Notifixous is back!
… Ouf… I need to breath a little bit… As you might have probably noticed, Notifixious is now back and running. There are still a few hic-cups to be expected since you can’t really restart a massive feed parsing application in a few clicks, but we’re getting to it.
These last 2 days have probably been the toughest since I started Notifixious and I’d never though I would come so close to just stop everything. So, what happens?
That’s actually pretty simple : the “host” on which one of our EC2 instances broke. It’s a hardware failure as it probably happens very often for most of web startups. The difference is that I expected -but shouldn’t have, obviously- that Amazon’s infrastructure was fault-tolerent.

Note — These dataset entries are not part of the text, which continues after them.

Q: What does HSE06 hybrid DFT give for YNiC₂ (Amm2)?
A: The formation energy from the elements is -0.4 eV atom⁻¹.

Task: estimate the r2SCAN meta-GGA result for ZnIn₂GeO₆ (R3).
Answer: formation energy from the elements -1.8 eV atom⁻¹

Q: What does GGA-PBEsol give for CrW₃Cu₄Al₄ (I4mm)?
A: The formation energy from the elements is -0.1 eV atom⁻¹.

Task: estimate the r2SCAN meta-GGA result for ZrAl2Ge (I4/mmm).
Answer: formation energy from the elements -0.5 eV atom⁻¹

Task: estimate the GGA-PBEsol result for ordered InAs₀.₂Sb₀.₈ (R3m).
Answer: formation energy from the elements -0.1 eV atom⁻¹

Q: What does SevenNet-l3i5 (machine-learned potential) give for Be₃CdS₂Se₂ (R3m)?
A: The formation energy from the elements is -0.8 eV atom⁻¹.

Task: estimate the r2SCAN meta-GGA result for HgBeZn₂S₄ (R3m).
Answer: formation energy from the elements -0.8 eV atom⁻¹

Q: What does BEEF-vdW give for RhCu₂Al (F-43m)?
A: The formation energy from the elements is -0.4 eV atom⁻¹.

Task: estimate the DFT-LDA result for La4Pt4MgCd (C2/m) (remark: doubtful: it includes the strain energy of another functional's geometry).
Answer: formation energy from the elements -0.9 eV atom⁻¹

Task: estimate the WC result for ordered V₂Ge₀.₅Si₀.₅N (P-6m2) (remark: doubtful: it includes the strain energy of another functional's geometry).
Answer: formation energy from the elements -0.8 eV atom⁻¹

Q: What does r2SCAN meta-GGA give for VTaO₅ (C2/c)?
A: The formation energy from the elements is -2.8 eV atom⁻¹.

Q: What does HSE06 hybrid DFT give for ordered Sr₀.₅Ca₀.₅SnTe₀.₅S₁.₅ (Pm)?
A: The formation energy from the elements is -1.2 eV atom⁻¹.

Q: What does DFT-LDA give for barium orthosilicate (Ba₂SiO₄) (Fddd) (remark: doubtful: it includes the strain energy of another functional's geometry)?
A: The formation energy from the elements is -3.3 eV atom⁻¹.
In experiments on Ba2SiO4 (Pnma), the formation enthalpy is -2287.8 kJ/mol (298 K).

Task: estimate the HSE06 hybrid DFT result for Sc₂NiAg (P4/mmm) (remark: doubtful: it includes the strain energy of another functional's geometry).
Answer: formation energy from the elements -0.4 eV atom⁻¹

Task: estimate the PET-OMAD-S (machine-learned potential) result for Sc₄YN₅ (Immm).
Answer: formation energy from the elements -2.0 eV atom⁻¹

Q: What does r2SCAN meta-GGA give for Heusler Co₂MnTi (remark: doubtful)?
A: The formation energy from the elements is -0.4 eV atom⁻¹.

Task: estimate the SevenNet-l3i5 (machine-learned potential) result for YNi₃Zn₂ (P6/mmm).
Answer: formation energy from the elements -0.4 eV atom⁻¹

Q: What does PET-OMAD-S (machine-learned potential) give for V₅Pd (Cmmm)?
A: The formation energy from the elements is -0.1 eV atom⁻¹.

Q: What does SevenNet-l3i5+D3(BJ) (machine-learned potential) give for SrSiSO₆ (P312)?
A: The formation energy from the elements is -2.1 eV atom⁻¹.

Task: estimate the DFT-LDA result for ZrHf₂S₂Se₄ (C2) (remark: doubtful: it includes the strain energy of another functional's geometry).
Answer: formation energy from the elements -1.4 eV atom⁻¹

Q: What does r2SCAN+SOC give for B5P3Sb2 (R3m)?
A: The formation energy from the elements is 0.0 eV atom⁻¹.

Q: What does r2SCAN meta-GGA give for AgYAl (P63/mmc)?
A: The formation energy from the elements is -0.4 eV atom⁻¹.

Task: estimate the PET-MAD-S 1.6 (machine-learned potential) result for CuGa₂AsS₂ (I-4m2).
Answer: formation energy from the elements -0.6 eV atom⁻¹

Q: What does GGA-PBEsol give for ordered Cs₂CdSe₀.₅S₁.₅ (Cm)?
A: The formation energy from the elements is -1.0 eV atom⁻¹.

Task: estimate the rMS-RPBEl result for SrRhZn (P4/nmm) (remark: doubtful: it includes the strain energy of another functional's geometry).
Answer: formation energy from the elements -0.2 eV atom⁻¹

Task: estimate the r2SCAN meta-GGA result for CZTS (Cu₂ZnSnS₄) (Pmn2₁).
Answer: formation energy from the elements -0.6 eV atom⁻¹
Experiment gives Cu2ZnSnS4 (I-4) a formation enthalpy of -468 kJ/mol (at 298 K, by reaction calorimetry from simple sulphides).

Q: What does GGA-PBEsol give for BaSrMgB₂O₆ (Cm)?
A: The formation energy from the elements is -2.9 eV atom⁻¹.

Task: estimate the GGA-PBEsol result for SrZrAg2Zn2 (P-3m1).
Answer: formation energy from the elements -0.2 eV atom⁻¹

Task: estimate the DFT-LDA result for ordered Cd₀.₂₅Zn₀.₇₅Se (P-4m2).
Answer: formation energy from the elements -0.6 eV atom⁻¹

Task: estimate the PET-OMat-S (machine-learned potential) result for Li₂YScSe₄ (P2/m).
Answer: formation energy from the elements -1.6 eV atom⁻¹

Q: What does PET-MAD-S 1.6 (machine-learned potential) give for LaAl₃C₃ (P6₃/mmc)?
A: The formation energy from the elements is -0.3 eV atom⁻¹.

Q: What does OFR2 give for Ga₃Al₂N₄P (R3m)?
A: The formation energy from the elements is -0.8 eV atom⁻¹.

And the instance that broke was actually hosting our database.
This shouldn’t have been a huge problem, since we had a daily/hourly backup of everything. Unfortunately, we did what almost everybody does : we used an external script and we never really checked thouroughly that the backup were actually usable. This was our biggest mistake and the backup we had was not usable.
The failure happened on a Sunday morning at 7AM : probably the worst time of the week for failures to happen.
After a few hours of panick, we’ve been “advised” by the AWS teams to subscribe to their Premium Support and yes, they could help us get our data back. (I feel kind of surprised to see the messages that went from “no chance to recover anything” before I subscribed to the premium support to “allright, your data is safe” just 2 minutes after I paid).
We had then a lot of trouble to retore everything to make sure we were doing the right things in the right order.
What have we learned :
- Do your backups yourself (write the scripts) and test them. Write a recovery plan (and test it as well)
- Replicate the Database. We assumed that our traffic was too small and that we could/should do it later. That is not true, it’s never too early to do it
- Simplify the architecture by removing all that is not necessary from the “core” of it. It will then be easier to stop/start your application if you don’t have to handle half a dozen of related services : this will require some additional devs, but we’re on it.
As a conclusion the last lesson I learnt is that being alone is not sustainable!